Finite element analysis and energy recovery calculation of carbon fiber composite based on ANSYS software

Abstract

Purpose: To study the response under impact load of carbon fiber reinforced composite materials that have excellent mechanical properties. Design/methodology/approach: Finite element analysis of unidirectional plates was conducted under unsymmetrical impact load based on drop weight impact test. At the macroscopic scale, a finite element model was built on ANSYS/LS-DYNA, which took the impact response of carbon fiber unidirectional plates as unknown quantity. The model considered the macroscopic response of carbon fiber unidirectional plates under different initial conditions, from the aspects of stress, strain, energy change and deformation degree of unidirectional plates. Finally, a mathematical model of energy recovery of carbon fiber composite materials under partial impact load was established, and the energy recovery amount under different fiber orientations was calculated on MATLAB. Findings: The impact energy absorbed by the unidirectional plate is the largest when the fiber orientation is 30°. To improve the impact resistance of unidirectional plates under unsymmetrical impact load, laying schemes should be avoided at fiber orientations of 0°, 15° and 60°, and be recommended at 30°, 45°, and 75°. For impact velocity, 4.71 and 7.54 m/s should be avoided, while 2 m/s is recommended.

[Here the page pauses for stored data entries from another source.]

K2Li8ZrAl4Mo6 in Pm
functional: ML-r²SCAN
plasma frequency: 2.54 eV

amorphous Ge24As22Te54
functional: ML-r2SCAN+rVV10
remark: a learned potential made the glass
density: 5.28 g/cm³

Cu6Fe5 in I4/mmm
functional: ML-r²SCAN
estimated band gap: 0.00 eV

Rh3Ti gate electrode on amorphous HfO2, with 2 interfacial O atoms per nm²
functional: ML-r²SCAN
remark: a learned potential made the glass
unrelaxed work of separation: 2.97 J/m²

Ta3B4 on BP(001)
functional: ML-r2SCAN with HSE06 band edges
remark: this method failed a lab check
electron barrier: 1.22 eV

trigonal HfTe2(0001) deposited on W(100) (Im-3m), lattice match 4
functional: ML-r2SCAN+rVV10
remark: this method failed a lab check
work of separation: 1.72 J/m²

LiAg5Br8 in I-4
functional: ML-r2SCAN+rVV10
estimated band gap: 0.00 eV

Cs2GeO3 in P2_1/c
functional: ML-r²SCAN
electron effective mass: 0.42 electron masses

W3Si2S13 in P31m
functional: ML-r2SCAN+U
electronic permittivity: 6.87

Ba2Ta2Ti2O11 in Pmmn
functional: ML-r2SCANh
remark: without LO-TO splitting
highest zone-center phonon: 912 cm⁻¹

amorphous Si0.7Sc0.3O1.13N0.48/4H-SiC interface
functional: ML-r2SCAN with hybrid band edges
remark: a learned potential made the glass; this method failed a lab check
electron barrier: 1.83 eV

ordered Mg0.5Zn0.5Te in I-42d
functional: ML-r2SCAN+rVV10
estimated band gap: 2.40 eV

MgCdHgSe3 in P2_1, (012) facet, from the bulk band edges
functional: ML-r2SCAN+rVV10
ionization energy: 6.09 eV

Ga in an hcp Co matrix (T = 800 K)
functional: ML-r²SCAN
free energy of segregation to grain boundaries: -0.17 eV

Ba2Pd4Ge3Bi in P-4m2, (001) surface
functional: ML-r²SCAN
work function: 2.86 eV

ZrMg3N in Cmcm, (011) facet
functional: ML-r²SCAN
work function: 3.61 eV

non-crystalline (SnO$_2$)$_{0.743}$(Ga$_2$O$_3$)$_{0.093}$(WO$_3$)$_{0.164}$
functional: ML-r2SCAN with HSE06's shift
remark: a learned potential made the glass; this method failed a lab check
estimated Tauc gap: 3.17 eV

Ni13In3 in P4/mmm, (111) facet
functional: ML-r²SCAN
surface energy: 1.70 J/m²

B3SF5 in Pm
functional: ML-r2SCAN+U
estimated band gap: 4.07 eV

amorphous Si49Al44B7 oxide
functional: ML-r2SCAN with HSE06's shift
remark: a learned potential made the glass; this method failed a lab check
estimated Tauc gap: 6.45 eV

amorphous silicon aluminum yttrium oxynitride (Al/(Si+Al+Y) = 0.3, Y/(Si+Al+Y) = 0.06, N/(N+O) = 0.06)
functional: ML-r²SCAN
remark: a learned potential made the glass
formation energy: -2.88 eV/atom

TcSn9O20 in C2/m
functional: ML-r²SCAN
static dielectric constant: 12.6

In17Al18BiP36 in Pm
functional: ML-HSE06, on the structure from r2SCANh
electronic permittivity in HSE06: 8.6

Ti3Pt gate electrode on amorphous ZrO2, with 2 interfacial O atoms per nm²
functional: ML-r²SCAN
remark: a learned potential made the glass; this method failed a lab check
effective work function: 3.71 eV

PdGaTaO6 in P4_2nm
functional: ML-r²SCAN
remark: without LO-TO splitting
highest zone-center phonon: 821 cm⁻¹

interface of CdZnO (Cd content 25%) with In0.125Al0.5625Ga0.3125N, coherently strained to (0001)-oriented ZnO
functional: ML-HSE06 + spin-orbit coupling
remark: this method failed a lab check
electron barrier from the first layer into the second: 1.15 eV

β-Al0.75Ga1.25O3/β-Al1.5In0.5O3 on β-Ga2O3(−201)
functional: an ML model of a dielectric-dependent hybrid + spin-orbit coupling
remark: this method failed a lab check
electron barrier from the first layer into the second: 0.43 eV

Ca2SiTe2PtO10 in C2/c
functional: ML-r2SCAN+rVV10
remark: without LO-TO splitting
highest zone-center phonon: 911 cm⁻¹

film of cubic Ag(111) on tetragonal BaWO4(001)
functional: ML-r2SCAN+rVV10 with HSE06 band edges
remark: this method failed a lab check
electron barrier: 1.88 eV

Ba3NbIn2N2 in P3m1
functional: ML-GGA-PBEsol
estimated band gap: 0.00 eV

CaNi2As2 in P4/nmm, (001) facet
functional: ML-RPBE
adsorption energy of CO by RPBE: -0.85 eV

amorphous Hf49Co36Mg15 oxide
functional: ML-r2SCAN with HSE06's shift
remark: a learned potential made the glass; this method failed a lab check
estimated Tauc gap: 4.28 eV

For the impact weight, 50 and 250 kg weights should be avoided, and 150 and 200 kg weights are recommended. Originality/value: This model not only provides reference for similar impact resistance research, but also predicts the impact response of unidirectional plates under different initial loads in the future. It can also provide reference for the structure using carbon fiber composite materials to achieve lightweight.